The Lakun series is an ongoing project that explores holes in chain link fences. I am particularly interested in that which is seen through the hole, and how that can be translated into a metaphor for a more desirable ”there”. The project consists of a number of photos, paintings and installations dating from 1998 to present.
The word lakun refers to an empty space, a sudden gap or interruption that occurs where a ”here” (this side of the fence) becomes a ”there” (the other side). Something is lost at this point of interface, making the trajectory from one side to the other an exchange of sorts–things tend to get snagged on stray wires. This is particularly evident when the hole is used as a passage from one country to another, from one cultural sphere to another. Tiny residuals of language, identity and soul are caught in the outline of the hole.
My first encounter with the holes came by way of looking for points of entry to fenced-off industrial lots in fringe areas of New York. I went exploring the waterfronts of Greenpoint, Red Hook and Manhattan’s West Side piers, looking to get closer to derelict buildings and overgrown remnants of infrastructure. I started taking pictures of the landscape framed by the missing piece of fencing, liking the random character of the jagged edges and the view offered through the hole.
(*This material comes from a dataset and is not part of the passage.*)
HSE06 gives a neutral Mg vacancy in MgIn2SnO6 (R3) (40-atom cell, from the pure elements) (remark: doubtful: it includes the strain energy of another functional's geometry) a ΔEf of 10.32 eV. PET-OMat-S (machine-learned potential) gives orthorhombic Rh6Zn5B (#71) (remark: without LO-TO splitting) a highest Γ-point phonon frequency of 288 1/cm. HSE06 predicts that neutral cobalt on the zinc site (site 2 of 3) in orthorhombic MgCo6Zn6 (#71) (26-atom cell) has a near-Fermi-level density of states (DOS, window half-width ≈ 0.4 eV) of 0.252 states/eV per atom, a spin polarisation of the electronic states near the Fermi level of 9.86 %, a net spin magnetic moment per cell of 22.7 μ_B and a maximum spin magnetic moment on a single atom of 2.046 μ_B. N12 predicts that Pb substituting for Al in Sr2CaPt7Al2 (R-3m) (25% Pb) has a near-Fermi-level density of states (DOS, window half-width ≈ 0.4 eV) of 0.410 states/eV per atom. r2SCAN gives trigonal ordered Ta0.5Nb0.5MoC (#156) a near-Fermi-level density of states (DOS, window half-width ≈ 0.4 eV) of 0.371 states/eV per atom. GAM predicts that a (100) slab of monoclinic Ge5Si (#4) (11.8 Å film, hydrogen-capped) has a valence band maximum below the vacuum level of 4.78 eV. PBEsol predicts that a (001) slab of tetragonal PtNi2 (#141) (5.5 Å film) has an average nearest-neighbor distance of 2.491 Å, a separation of the film's two opposite outermost atomic planes of 3.529 Å and a shortest interatomic distance d_min of 2.471 Å. r2SCAN gives a neutral copper vacancy in monoclinic La2Ir2Cu (#12) (30-atom cell, from the pure elements) a ΔEf of 1.01 eV. PBEsol predicts that a (11-20) slab of trigonal Cs2NaMnH6 (#164) (6.2 Å film) has a magnetic moment per atom of 0.20 Bohr magnetons per atom. HSE06 predicts that monoclinic Cd3Hg3S5Te (#8) has a calculated maximum gap around the Fermi energy of 1.097 eV and a calculated occupied-unoccupied gap of 1.097 eV. HSEsol+SOC gives a (110) slab of cubic ThNiPb (#216) (11.6 Å film) a WF of 3.61 eV. PBEsol gives a (110) slab of tetragonal Co2AgAl3 (#123) (8.0 Å film) a near-Fermi-level density of states (DOS, window half-width ≈ 0.2 eV) of 0.559 states/eV per atom. HSE06 predicts that a (110) slab of tetragonal Mn3FeNi2 (#123) (4.0 Å film) has a magnetic moment per atom of 2.82 Bohr magnetons per atom. PBEsol predicts that a bromine-on-chlorine substitution in cubic Fr2TaCl6 (#225) (1 in 24) has a near-Fermi-level density of states (DOS, window half-width ≈ 0.4 eV) of 0.806 states/eV per atom. BEEF-vdW gives the (11-20) surface of BaMoF6 (R-3m) (3.7 Å film) (remark: doubtful: it includes the strain energy of another functional's geometry) a specific surface energy of 0.23 J/m^2. HSE06 gives SrAl2Se4 (Cccm) a calculated maximum gap around the Fermi energy of 4.071 eV and a calculated occupied-unoccupied gap of 4.071 eV. HISS gives a (11-20) slab of trigonal SrPtTeO6 (#149) (7.9 Å film) a calculated band gap Eg of 2.85 eV. SCAN predicts that monoclinic PbGe3O8 (#3) (remark: doubtful) has a reciprocal of the direction-averaged inverse hole effective mass of 2.391 m_0. PBEsol gives rhombohedral Rb4CdP2 (#166) a bulk modulus B0 of 16 GPa. MACE-MPA-0 (machine-learned potential) predicts that orthorhombic UFe2CSi (#63) has a heat of formation of -0.39 eV per atom. r2SCAN gives a ruthenium-on-cobalt substitution (site 2 of 2) in trigonal CaCo2P2 (#154) (1 in 12) an energy of substitution of 0.05 eV. optB88-vdW predicts that a neutral zinc vacancy in trigonal Hf2CuZn6 (#164) (27-atom cell, from the pure elements) (remark: doubtful: it includes the strain energy of another functional's geometry) has a ΔEf of 1.02 eV. PBEsol gives monoclinic ordered Si0.5Ge0.5 (#11) a unit-cell edge length a of 6.786 Å, a b of 3.922 Å and a c-axis length of 9.602 Å. r2SCAN gives a (100) slab of tetragonal RbKMgH4 (#107) (6.1 Å film) a specific surface energy of 0.38 J/m^2.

The paintings in the Lakun series are based on photographs taken in various locations in the US and Europe. The photos show parking lots, industrial areas, playgrounds and sometimes just an indeterminate green spaces– shrubs and trees on vacant lots, remote corners of urban parks and the like. That which is seen through the hole is usually given an exaggerated blur quality in the paintings, an effect referred to as bokashi in photography. The fence itself, particularly in the bigger paintings, is larger than life, bringing the hole itself to an intimate close. The holes seem to be ever pointing in the direction of a more promising beyond; toward the Western Lands.